→ What is required: In the data below, the answer is the run of lines from the line containing "Within PBEsol, CdInBiTe" through the line containing "Within PET-OMAD-S (machine-learned", both included; print it exactly and nothing else.

[Start of section]

Computed values

formula	space group	system	theory	remark	result	lab value
CrMg3	I4/mmm	-	HISS	-	theoretical Eg 0.00 eV	-
CdZn4SeTe4	Cm	+2.4% shear, axes [0001] and [1-100]	GGA-PBEsol	doubtful: it relaxed to a cell whose proportions differ from the given one's by over 8%	harmonic mean of the directional hole effective masses 0.200 m_0; E(ε) − E(0) 0.917 meV/atom; shear stress component 0.437 GPa	-
Fe5Ga2Si	I4/mmm	(001) biaxial strain, ε = -1.5%	SevenNet-0 (machine-learned potential)	-	E(ε) − E(0) 1.297 meV/atom; half-trace of the in-plane stress tensor (compression negative) -0.675 GPa	-
TiRu2Pt	P4/mmm	-	GGA-PBEsol	-	V/N 14.0 Å^3/atom	-
PdSe2	Pa-3	under 6 GPa	MACE-MPA-0 (machine-learned potential)	-	V/N 19.0 Å^3/atom	PdSe2 (Pbca) at ambient pressure: volume 21.20 Å³/atom (diffraction)
BaTlO3	Pm-3m	-	MACE-MPA-0 (machine-learned potential)	-	bulk modulus 76 GPa	-
fcc Ag	-	(110) biaxial strain, ε = -1.5%	EAM (force field)	-	E(ε) − E(0) 4.327 meV/atom; half-trace of the in-plane stress tensor (compression negative) -2.727 GPa	-
GaAl3SbPAs2	Imm2	50% unlike-species pairs, Imm2 ordering	HSE	-	relative energy E_rel (reference: Amm2 ordering) 14.29 meV/atom	-
AuAg	P21/m	-	GGA-PBEsol	-	density of states N(E) averaged over approximately EF ± 0.2 eV 0.259 states/eV per atom	-
Sn5Ge2Si3	Imm2	-	r²SCAN	-	V/N 27.7 Å^3/atom	-
Cu2Fe2TeO6	C2/m	-	SOGGA	-	net magnetic moment μ 0.73 Bohr magnetons per atom	-
TlC4O2F2	P-1	-	GGA-PBEsol	-	theoretical smallest direct gap 3.002 eV	-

DFT results

formula, symmetry, system, functional, unrelaxed formation energy E_f [eV], change in total magnetization [μB]
CaMo6S8, R-3, "neutral Mo vacancy, Mo-rich", r2SCAN meta-GGA, 2.95, 0.0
compound & system & functional & remark & spin population summed over all Al atoms [electrons] & spin population summed over all C atoms [electrons] & spin population summed over all H atoms [electrons] & spin population summed over all O atoms [electrons] \\
\hline
alpha-Al$_{2}$O$_{3}$ & C$_{\mathrm{Al}}$–H$_{\mathrm{i}}$ complex, charge -1, spin 1/2, about C1 symmetry & HSE06 hybrid DFT & this charge is never the stable one & 0.03 & 0.70 & 0.03 & 0.24 \\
Calculated properties

Crystal	System	Theory	Remark	Bond length Ga-H (q = 0) [Å]	ω_e of the Ga-H stretch, charge state 0 [1/cm]	Anharmonic ν̃(Ga–H) stretch, charge state 0 [1/cm]	Harmonic Ga-D stretching-mode wavenumber in the 0 charge state [1/cm]	Anharmonic Ga-D stretch wavenumber at charge state 0 [1/cm]
a Ga dangling bond (backed by three As) with added H near the interface of Al2O3 on In0.5Ga0.5As(110)	0.8 Å into the In0.5Ga0.5As from interface 2, the lower (110) face of In0.5Ga0.5As against Al2O3	r²SCAN	one site in one model; this method missed its lab check	1.570	1864	1800	1328	1295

Computed values

DFT (PBEsol) gives AgI2K [Cmc21, no. 36] a magnetic moment of 0.0 μB/atom.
DFT results

WSe2 (space group P63mc) was studied in PET-OMat-S+D3(BJ) (machine-learned potential), where its lattice thermal conductivity (κ_xx + κ_yy + κ_zz)/3 at 300 K equals 31.30 W m-1 K-1, its lattice thermal conductivity perpendicular to the c axis at 300 K equals 46.37 W m-1 K-1, its c-axis lattice thermal conductivity at 300 K equals 1.177 W m-1 K-1 and its mean phonon thermal conductivity κ_ph at 300 K, excluding phonon-isotope scattering equals 33.88 W m-1 K-1. When WSe2 (P63/mmc) is measured, the thermal conductivity is 40 W/(m K) (in the basal plane, 295 K, time-domain thermoreflectance) and the thermal conductivity is 2.45 W/(m K) (along c, 295 K, time-domain thermoreflectance). When WSe2 (phase not stated) is measured, the thermal conductivity is 0.05 W/(m K) (along c, record low value, not typical of bulk crystal).
Within PBEsol, CdInBiTe (space group R3m) (remark: doubtful: two programs disagree under PBEsol) is found to have a lattice thermal conductivity (κ_xx + κ_yy + κ_zz)/3 at 300 K of 3.897 W m-1 K-1, a lattice thermal conductivity perpendicular to the c axis at 300 K of 3.922 W m-1 K-1 and a mean phonon thermal conductivity κ_ph at 300 K, excluding phonon-isotope scattering of 3.922 W m-1 K-1.
Within PET-OMAD-S (machine-learned potential), TiSi₂C₃ (space group P3m1, no. 156) (external pressure of 10 GPa) is found to have a lattice thermal conductivity (κ_xx + κ_yy + κ_zz)/3 at 300 K of 126.1 W m-1 K-1, a lattice thermal conductivity perpendicular to the c axis at 300 K of 159.4 W m-1 K-1, a c-axis lattice thermal conductivity at 300 K of 59.40 W m-1 K-1 and a mean phonon thermal conductivity κ_ph at 300 K, excluding phonon-isotope scattering of 142.6 W m-1 K-1.
ZrOSe (space group P4/nmm, no. 129) was studied in PET-MAD-S 1.6 (machine-learned potential), where its lattice thermal conductivity (κ_xx + κ_yy + κ_zz)/3 at 300 K equals 10.90 W m-1 K-1, its lattice thermal conductivity perpendicular to the c axis at 300 K equals 12.96 W m-1 K-1, its c-axis lattice thermal conductivity at 300 K equals 6.794 W m-1 K-1 and its mean phonon thermal conductivity κ_ph at 300 K, excluding phonon-isotope scattering equals 11.53 W m-1 K-1.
Computed values

r2SCAN+rVV10 predicts that rubidium bismuth bromide (RbBi₂Br₇) (P1̄, no. 2) has a mean force-constant self-term for Rb of 10 N/m, a mean force-constant self-term for Bi of 122 N/m and a mean force-constant self-term for Br of 50 N/m. r2SCAN predicts that In2SnO5 (Pnma) has a highest lattice vibrational frequency of 953 1/cm, an average phonon frequency ⟨ω⟩ of 334 1/cm, a Debye temperature ΘD based on the mean phonon frequency ⟨ω⟩ of 640 K, a maximum phonon gap width Δω_max of 158 1/cm, a vibrational energy at 0 K of 62.1 meV per atom and a specific heat at constant volume at 298 K of 0.366 kJ/(kg K).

Simulation summary

C<sub>4</sub>H<sub>12</sub>N<sub>4</sub>O<sub>6</sub> [C2/c] was studied in r2SCAN+rVV10, where its N 2p PDOS per atom integrated over occupied states equals 2.7 and its DOS-weighted average of E − E<sub>VBM</sub> over occupied N 2p states equals -7.29 eV.

Within r2SCAN meta-GGA, Zr5Sb3Se [P63/mcm] is found to have a Se 4p PDOS per atom integrated over occupied states of 4.4 and an occupied Se 4p band center relative to the Fermi level of -5.39 eV.

Within r2SCAN meta-GGA, Pd<sub>3</sub>Co<sub>4</sub> [I4/mmm] is found to have a Co 3d PDOS per atom integrated over occupied states of 7.7, an occupied Co 3d band center relative to the Fermi level of -2.80 eV, a Pd 4d PDOS per atom integrated over occupied states of 9.3 and an occupied Pd 4d band center relative to the Fermi level of -3.21 eV.

AgYO [P4/nmm] was studied in r2SCAN meta-GGA, where its Ag 4d PDOS per atom integrated over occupied states equals 9.8, its occupied Ag 4d band center relative to the Fermi level equals -4.92 eV, its Y 4d PDOS per atom integrated over occupied states equals 1.4, its occupied Y 4d band center relative to the Fermi level equals -4.65 eV, its O 2p PDOS per atom integrated over occupied states equals 4.9 and its occupied O 2p band center relative to the Fermi level equals -5.20 eV.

Computed values

ZnAuMgSc (#216) by DFT-r2SCAN => optical absorption per unit volume of a small spherical particle in water between 400 and 700 nm 22 μm²/μm³, optical absorption per unit volume of a small spherical particle in water between 700 and 1350 nm 4.9 μm²/μm³
In4Mg2Ca3 (#12) by DFT-r2SCAN => optical absorption per unit volume of a small spherical particle in water between 400 and 700 nm 17 μm²/μm³, optical absorption per unit volume of a small spherical particle in water between 700 and 1350 nm 3.1 μm²/μm³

[End of section]

→ Exercise answer:
Within PBEsol, CdInBiTe (space group R3m) (remark: doubtful: two programs disagree under PBEsol) is found to have a lattice thermal conductivity (κ_xx + κ_yy + κ_zz)/3 at 300 K of 3.897 W m-1 K-1, a lattice thermal conductivity perpendicular to the c axis at 300 K of 3.922 W m-1 K-1 and a mean phonon thermal conductivity κ_ph at 300 K, excluding phonon-isotope scattering of 3.922 W m-1 K-1.
Within PET-OMAD-S (machine-learned potential), TiSi₂C₃ (space group P3m1, no. 156) (external pressure of 10 GPa) is found to have a lattice thermal conductivity (κ_xx + κ_yy + κ_zz)/3 at 300 K of 126.1 W m-1 K-1, a lattice thermal conductivity perpendicular to the c axis at 300 K of 159.4 W m-1 K-1, a c-axis lattice thermal conductivity at 300 K of 59.40 W m-1 K-1 and a mean phonon thermal conductivity κ_ph at 300 K, excluding phonon-isotope scattering of 142.6 W m-1 K-1.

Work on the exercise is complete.